• WHAT YOU HAVE TO DO:
Use the passage on the impeachment of Charles Swayne to answer these questions.
(a) Which state's legislature passed the resolution from which the impeachment originated?
(b) Which committee was the impeachment request referred to for investigation?
(c) Which charge did Swayne's attorneys dispute at the Senate trial?

The question of whether Congress can designate particular behavior as a "high crime or misdemeanor" via statute arose in the impeachment of Charles Swayne, a federal district judge for the Northern District of Florida, during the first decade of the twentieth century. A federal statute provided that federal district judges live in their districts and that anyone violating this requirement was "guilty of a high misdemeanor."78 Judge Swayne's impeachment originated from a resolution passed by the Florida legislature requesting the state's congressional delegation to recommend an investigation into his behavior.79 The procedures followed by the House in impeaching Judge Swayne were somewhat unique. First, the House referred the impeachment request to the Judiciary Committee for investigation. Following this investigation, the House voted to impeach Judge Swayne based on the report prepared by the Committee.80 The Committee was then tasked with preparing articles of impeachment to present to the Senate.81 The House then voted again on these individual articles, each of which received less support than the single prior impeachment vote had received.82 The impeachment articles accused Judge Swayne of a variety of offenses, including misusing the office, abusing the contempt power, and living outside his judicial district. At the trial in the Senate, Judge Swayne essentially admitted to certain accused behavior, although his attorneys did dispute the residency charge, and Swayne instead argued that his actions were not impeachable.83 The Senate vote failed to convict Judge Swayne on any of the charges brought by the House.84
Can Someone Be Impeached for Non-Criminal Acts?

• RECORDS:
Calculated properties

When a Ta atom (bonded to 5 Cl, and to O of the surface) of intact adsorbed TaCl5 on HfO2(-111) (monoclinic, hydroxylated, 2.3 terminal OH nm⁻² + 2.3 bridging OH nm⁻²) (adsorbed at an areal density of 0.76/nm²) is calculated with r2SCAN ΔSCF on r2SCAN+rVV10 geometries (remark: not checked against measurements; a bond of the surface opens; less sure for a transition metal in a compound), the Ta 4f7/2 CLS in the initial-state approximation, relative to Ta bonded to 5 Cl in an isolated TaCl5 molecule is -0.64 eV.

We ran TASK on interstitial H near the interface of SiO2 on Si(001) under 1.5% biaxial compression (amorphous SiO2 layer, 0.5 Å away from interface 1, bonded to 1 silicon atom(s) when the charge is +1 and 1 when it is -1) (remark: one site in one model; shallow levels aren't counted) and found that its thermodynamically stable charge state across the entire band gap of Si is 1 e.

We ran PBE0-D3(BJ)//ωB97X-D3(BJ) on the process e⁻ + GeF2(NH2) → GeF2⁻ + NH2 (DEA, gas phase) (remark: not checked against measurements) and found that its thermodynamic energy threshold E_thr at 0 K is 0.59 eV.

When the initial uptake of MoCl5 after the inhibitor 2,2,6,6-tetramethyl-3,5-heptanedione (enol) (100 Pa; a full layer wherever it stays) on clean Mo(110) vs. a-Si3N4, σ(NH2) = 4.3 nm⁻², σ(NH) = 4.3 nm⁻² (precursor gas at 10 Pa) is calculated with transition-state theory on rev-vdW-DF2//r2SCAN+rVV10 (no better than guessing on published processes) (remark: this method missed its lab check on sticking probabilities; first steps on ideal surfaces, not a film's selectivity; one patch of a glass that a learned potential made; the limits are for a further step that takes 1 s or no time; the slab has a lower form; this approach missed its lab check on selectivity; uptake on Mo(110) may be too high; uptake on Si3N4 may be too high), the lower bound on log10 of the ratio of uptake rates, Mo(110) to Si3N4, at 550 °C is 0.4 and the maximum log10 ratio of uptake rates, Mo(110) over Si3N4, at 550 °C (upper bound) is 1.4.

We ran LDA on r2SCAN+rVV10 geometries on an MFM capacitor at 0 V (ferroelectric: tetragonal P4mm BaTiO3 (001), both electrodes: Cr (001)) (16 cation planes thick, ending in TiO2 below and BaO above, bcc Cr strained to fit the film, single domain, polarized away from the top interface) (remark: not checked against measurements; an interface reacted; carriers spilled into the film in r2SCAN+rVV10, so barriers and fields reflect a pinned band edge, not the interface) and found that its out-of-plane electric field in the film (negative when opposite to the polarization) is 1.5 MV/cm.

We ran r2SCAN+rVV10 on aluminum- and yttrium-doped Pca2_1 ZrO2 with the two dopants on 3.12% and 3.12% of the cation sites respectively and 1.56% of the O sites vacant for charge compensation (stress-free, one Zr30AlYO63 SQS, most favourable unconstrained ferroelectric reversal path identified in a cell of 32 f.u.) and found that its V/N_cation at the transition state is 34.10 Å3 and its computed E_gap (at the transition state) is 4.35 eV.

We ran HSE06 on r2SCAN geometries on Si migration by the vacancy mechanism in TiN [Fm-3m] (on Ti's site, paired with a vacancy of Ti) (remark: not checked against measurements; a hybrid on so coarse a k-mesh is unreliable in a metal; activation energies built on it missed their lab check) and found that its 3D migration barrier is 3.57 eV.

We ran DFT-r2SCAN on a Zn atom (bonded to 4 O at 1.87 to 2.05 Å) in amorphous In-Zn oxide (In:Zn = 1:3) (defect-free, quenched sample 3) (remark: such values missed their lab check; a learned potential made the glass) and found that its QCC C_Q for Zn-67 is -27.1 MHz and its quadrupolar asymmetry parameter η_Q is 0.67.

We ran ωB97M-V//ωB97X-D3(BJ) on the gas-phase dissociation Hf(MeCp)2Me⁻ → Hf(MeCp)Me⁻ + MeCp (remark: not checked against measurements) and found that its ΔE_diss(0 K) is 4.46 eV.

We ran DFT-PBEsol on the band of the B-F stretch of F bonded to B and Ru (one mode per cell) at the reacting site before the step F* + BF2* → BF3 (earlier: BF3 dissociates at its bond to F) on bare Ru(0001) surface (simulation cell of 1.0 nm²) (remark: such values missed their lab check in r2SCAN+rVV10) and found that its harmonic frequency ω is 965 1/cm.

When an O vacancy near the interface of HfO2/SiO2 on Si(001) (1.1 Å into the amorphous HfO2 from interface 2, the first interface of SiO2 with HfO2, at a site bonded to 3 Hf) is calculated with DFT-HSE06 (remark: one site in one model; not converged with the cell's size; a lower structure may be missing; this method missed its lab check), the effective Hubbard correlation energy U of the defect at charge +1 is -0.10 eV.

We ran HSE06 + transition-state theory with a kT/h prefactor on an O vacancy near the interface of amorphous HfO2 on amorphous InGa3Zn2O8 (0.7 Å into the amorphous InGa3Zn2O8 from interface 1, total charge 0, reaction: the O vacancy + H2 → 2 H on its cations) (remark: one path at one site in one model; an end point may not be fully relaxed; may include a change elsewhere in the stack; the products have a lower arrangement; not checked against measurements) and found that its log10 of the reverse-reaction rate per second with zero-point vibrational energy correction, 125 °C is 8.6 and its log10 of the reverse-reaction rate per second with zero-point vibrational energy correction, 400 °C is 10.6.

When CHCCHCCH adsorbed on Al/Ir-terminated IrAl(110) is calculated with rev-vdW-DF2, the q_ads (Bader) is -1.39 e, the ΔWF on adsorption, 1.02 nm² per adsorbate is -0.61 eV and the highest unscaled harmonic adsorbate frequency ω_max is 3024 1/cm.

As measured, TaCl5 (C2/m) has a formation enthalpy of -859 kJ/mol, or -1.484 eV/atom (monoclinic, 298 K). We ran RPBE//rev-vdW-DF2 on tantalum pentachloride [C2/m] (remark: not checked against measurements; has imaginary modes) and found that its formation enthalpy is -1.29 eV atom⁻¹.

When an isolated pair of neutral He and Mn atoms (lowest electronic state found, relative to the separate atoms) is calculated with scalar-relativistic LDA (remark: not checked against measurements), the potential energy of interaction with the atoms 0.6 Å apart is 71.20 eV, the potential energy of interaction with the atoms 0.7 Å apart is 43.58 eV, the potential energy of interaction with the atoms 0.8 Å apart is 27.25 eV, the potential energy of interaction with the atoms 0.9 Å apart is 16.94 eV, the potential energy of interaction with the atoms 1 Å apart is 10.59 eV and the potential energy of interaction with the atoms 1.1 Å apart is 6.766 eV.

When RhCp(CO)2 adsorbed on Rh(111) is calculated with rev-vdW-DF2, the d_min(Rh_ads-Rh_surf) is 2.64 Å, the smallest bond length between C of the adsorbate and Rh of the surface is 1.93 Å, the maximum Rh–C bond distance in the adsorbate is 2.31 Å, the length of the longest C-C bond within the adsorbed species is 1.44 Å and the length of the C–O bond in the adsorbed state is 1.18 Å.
==
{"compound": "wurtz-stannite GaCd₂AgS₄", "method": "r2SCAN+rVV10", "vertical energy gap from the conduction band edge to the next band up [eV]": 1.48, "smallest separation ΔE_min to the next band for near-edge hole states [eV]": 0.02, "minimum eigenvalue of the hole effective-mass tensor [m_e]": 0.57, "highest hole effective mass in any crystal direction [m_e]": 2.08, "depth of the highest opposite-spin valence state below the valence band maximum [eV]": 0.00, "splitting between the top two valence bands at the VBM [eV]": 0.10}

• WRITTEN ANSWER:
(a) Florida's
(b) The Judiciary Committee
(c) The residency charge